HP EMS HARDWARE S B6191-90028 manual Tips for Hardware Monitoring

Page 16

Introduction

Hardware Monitoring Overview

Tips for Hardware Monitoring

Here are some tips for using hardware monitoring.

Keep hardware monitoring enabled to protect your system from undetected failures. Hardware monitoring is an important tool for maintaining high-availability on your system. In a high-availability environment, the failure of a hardware resource makes the system vulnerable to another failure. Until the failed hardware is repaired, the backup hardware resource represents a single-point of failure. Without hardware monitoring you may not be aware of the failure. But if you are using hardware monitoring, you are alerted to the failure. This allows you to repair the failure and restore high-availability as quickly as possible.

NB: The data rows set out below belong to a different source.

Calculated properties

Zr2MoAg (space group #123) was studied in r2SCAN, where its N(E) within ~0.2 eV of E_F equals 0.817 states/eV per atom and its Fermi-surface average of v_F equals 3.968 10⁵ m/s.
CaNb2In4 (space group #139) was studied in HISS, where its N(E) within ~0.2 eV of E_F equals 0.295 states/eV per atom, its Voigt–Reuss–Hill shear modulus equals 60.77 GPa, its Hill-averaged Young's modulus equals 151.1 GPa, its elastic stiffness coefficient c11 equals 148.7 GPa, its elastic stiffness coefficient c12 equals 86.67 GPa and its elastic stiffness coefficient c13 equals 49.01 GPa.
AuAgCo2In2 (space group P3m1) was studied in PBEsol, where its N(E) within ~0.2 eV of E_F equals 0.802 states/eV per atom, its spin polarisation near the Fermi level equals -40.37 % and its largest on-site spin moment equals 0.977 μB.
Pt (space group #166) was studied in MS-B86bl, where its N(E) within ~0.2 eV of E_F equals 1.742 states/eV per atom and its Fermi-surface average of v_F equals 3.708 10⁵ m/s.
Within LDA, Cr3Mo3Ge2 (space group R32) is found to have a N(E) within ~0.2 eV of E_F of 0.681 states/eV per atom.
Ni3InSn3 (space group Cm) (on the lattice of Ni3PdSn3) was studied in optPBE-vdW, where its N(E) within ~0.2 eV of E_F equals 0.422 states/eV per atom.
Within HISS, ScRhGe (space group #189) (+1.6% uniaxial strain along [11-20]) is found to have a N(E) within ~0.2 eV of E_F of 0.219 states/eV per atom, an energy difference ΔE with respect to the unstrained lattice of 3.040 meV/atom and a uniaxial stress (+ tensile, − compressive) of 3.683 GPa.
Pd2NiSn4 (space group #166) was studied in HSE06, where its N(E) within ~0.2 eV of E_F equals 0.289 states/eV per atom.
In2Ga3N2Sb3 (space group #160) was studied in r2SCAN, where its N(E) within ~0.2 eV of E_F equals 0.179 states/eV per atom.
NbWGe2Si2 (space group #12) (at 2.5 GPa) was studied in AM05, where its N(E) within ~0.2 eV of E_F equals 0.258 states/eV per atom.
Sr2RuCuZn6 (space group C2/m) was studied in PBEsol, where its N(E) within ~0.2 eV of E_F equals 0.489 states/eV per atom, its Voigt–Reuss–Hill shear modulus equals 23.59 GPa, its Hill-averaged Young's modulus equals 63.08 GPa, its ν_VRH equals 0.337, its polycrystalline longitudinal sound velocity equals 3.982 km s⁻¹ and its shear sound speed (polycrystalline) equals 1.974 km s⁻¹.
LaNi (space group #63) (-1% biaxial strain in the (001) plane) was studied in r2SCAN, where its N(E) within ~0.2 eV of E_F equals 0.809 states/eV per atom, its Fermi-surface average of v_F equals 4.087 10⁵ m/s, its energy difference ΔE with respect to the unstrained lattice equals 0.701 meV/atom and its mean biaxial stress (tension positive) equals -0.512 GPa.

Integrate the peripheral status monitor (PSM) into your MC/ServiceGuard strategy. An important feature of hardware monitoring is its ability to communicate with applications responsible for maintaining system availability, such as MC/ServiceGuard. The peripheral status monitor (PSM) allows you to integrate hardware monitoring into MC/ServiceGuard. The PSM gives you the ability to failover a package based on an event detected by hardware monitoring. If you are using MC/ServiceGuard, you should consider using the PSM to include your system hardware resources in the MC/ServiceGuard strategy. In addition, the necessary notification methods are provided for communicating with network management application such as HP OpenView.

Utilize the many notification methods available. The notification methods provided by hardware monitoring provide a great deal of flexibility in designing a strategy to keep you informed of how well your system hardware is working. The default monitoring configuration was selected to provide a variety of notification for all supported hardware resources. As you become familiar with hardware monitoring, you may want to customize the monitoring to meet your individual requirements.

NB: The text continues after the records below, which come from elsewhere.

First-principles data

- Mg$_5$S$_3$Se$_2$ in Immm, No. 71: PET-MAD-S 1.6 (machine-learned potential) ΔH$_f$ -1.6 eV/atom
- SrAu2SiS4 in I222: r²SCAN ΔH$_f$ -0.9 eV/atom
- MoZr$_5$N$_5$ in C2/m, No. 12: MS-B86bl (remark: doubtful: it includes the strain energy of another functional's geometry) ΔH$_f$ -1.2 eV/atom
- BaNb4O6 in P4/mmm: r2SCAN+rVV10 (remark: doubtful: it includes the strain energy of another functional's geometry) ΔH$_f$ -2.8 eV/atom
- Lu2Zn3Si in Fmmm: PET-OMAD-S (machine-learned potential) ΔH$_f$ -0.5 eV/atom
- Pd$_2$HfGe$_2$ in I4/mmm, No. 139: MS2 (remark: doubtful: it includes the strain energy of another functional's geometry) ΔH$_f$ -0.5 eV/atom
- Ru2CoAl in P4/mmm: PET-OMat-S (machine-learned potential) ΔH$_f$ -0.2 eV/atom
- Rb3SbO4 in Imm2: PBEsol ΔH$_f$ -1.6 eV/atom
- Cd2AlO4 in I4/mmm: r²SCAN ΔH$_f$ -1.7 eV/atom
- Ir8Li3ZnGe4 in I4/mmm: optB88-vdW (remark: doubtful: it includes the strain energy of another functional's geometry) ΔH$_f$ -0.2 eV/atom
- HfMn$_3$Mg$_8$ in P3m1, No. 156: MACE-MPA-0 (machine-learned potential) ΔH$_f$ 0.4 eV/atom
- Pd$_3$Ge in Pmmn, No. 59: vdW-DF (remark: doubtful: it includes the strain energy of another functional's geometry) ΔH$_f$ -0.2 eV/atom
- CsRbBr$_2$I$_4$ in R$\bar{3}$m, No. 166: HSE06 ΔH$_f$ -0.9 eV/atom
- Ag3PO4 in P-43m: r²SCAN ΔH$_f$ -1.2 eV/atom [expt.: Ag3PO4 (cubic, P-43n): formation enthalpy = -990 kJ/mol, or -1.28 eV/atom (298 K)]
- Ti$_3$TaTl$_2$C$_2$ in P3m1, No. 156: HSE06 ΔH$_f$ -0.7 eV/atom
- TaNb2MoS8 in P-6m2: HSE06+D3(BJ) (remark: doubtful: it includes the strain energy of another functional's geometry) ΔH$_f$ -1.2 eV/atom
- CeIrSn$_3$ in I4mm, No. 107: SevenNet-0 (machine-learned potential) (remark: doubtful: it relaxed to a cell whose proportions differ from the given one's by over 8%) ΔH$_f$ -0.5 eV/atom
- ZrAgIn in P$\bar{6}$2m, No. 189: PBEsol ΔH$_f$ -0.2 eV/atom
- HfZrTi2Ni2Ru2 in P-4m2: r2SCAN-L (remark: doubtful: it includes the strain energy of another functional's geometry) ΔH$_f$ -0.5 eV/atom
- Cr$_4$Co$_8$Sn$_3$Si in R$\bar{3}$m, No. 166: r²SCAN ΔH$_f$ 0.0 eV/atom
- Ag2HfSeO6 in Fm-3m: PBEsol (remark: doubtful: two programs disagree under PBEsol) ΔH$_f$ -1.2 eV/atom
- RuIrNi$_3$Al$_5$ in Cm, No. 8: r²SCAN ΔH$_f$ -0.6 eV/atom
- LiMgLa$_2$Ru$_2$Si$_4$ in C222, No. 21: r2SCAN+rVV10 (remark: doubtful: it includes the strain energy of another functional's geometry) ΔH$_f$ -0.6 eV/atom
- Hf$_5$Ga$_2$B$_3$ in R$\bar{3}$m, No. 166: PBEsol ΔH$_f$ -0.5 eV/atom
- Co$_4$Sb$_4$SeS$_3$ in R3, No. 146: PBEsol ΔH$_f$ -0.4 eV/atom
- wurtzite mercury(II) sulfide in P6$_3$mc, No. 186: PET-MAD-S 1.6 (machine-learned potential) (remark: doubtful: it includes the strain energy of another functional's geometry) ΔH$_f$ -0.2 eV/atom [expt.: HgS (α (cinnabar), P3121): formation enthalpy = -58.2 kJ/mol (298 K)]
- Ti$_2$RhCu$_3$Al$_2$ in P3m1, No. 156: PET-OMat-S (machine-learned potential) ΔH$_f$ -0.4 eV/atom
- HfNb$_6$C$_2$N$_5$ in Imm2, No. 44: r2SCAN+D3(BJ) ΔH$_f$ -1.2 eV/atom
- SrIn2CdCl6 in R3: PET-OMAD-S (machine-learned potential) ΔH$_f$ -1.4 eV/atom
- In4AlPAs4 in Cm: LDA (remark: doubtful: it includes the strain energy of another functional's geometry) ΔH$_f$ -0.3 eV/atom
- Ru$_3$Ga$_2$B$_2$ in Cmmm, No. 65: r²SCAN ΔH$_f$ -0.2 eV/atom
- NbFe$_2$Al in P4/mmm, No. 123: RPA@PBEsol (remark: doubtful: it includes the strain energy of another functional's geometry) ΔH$_f$ -0.2 eV/atom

Use email and/or textfile notification methods for all your requests. Both of these methods, which are included in the default monitoring, receive the entire content of the message so you can read it immediately. Methods such as console and syslog alert you to the occurrence of an event but do not deliver the entire message. You are required to retrieve the message using the resdata utility, which requires an additional step.

Use the `All monitors' option when creating a monitoring request. This applies the monitoring request to all monitors. This has the benefit of ensuring a new class of hardware resource added to your system will automatically be monitored. This means that new hardware is protected from undetected hardware failure with no effort on your part.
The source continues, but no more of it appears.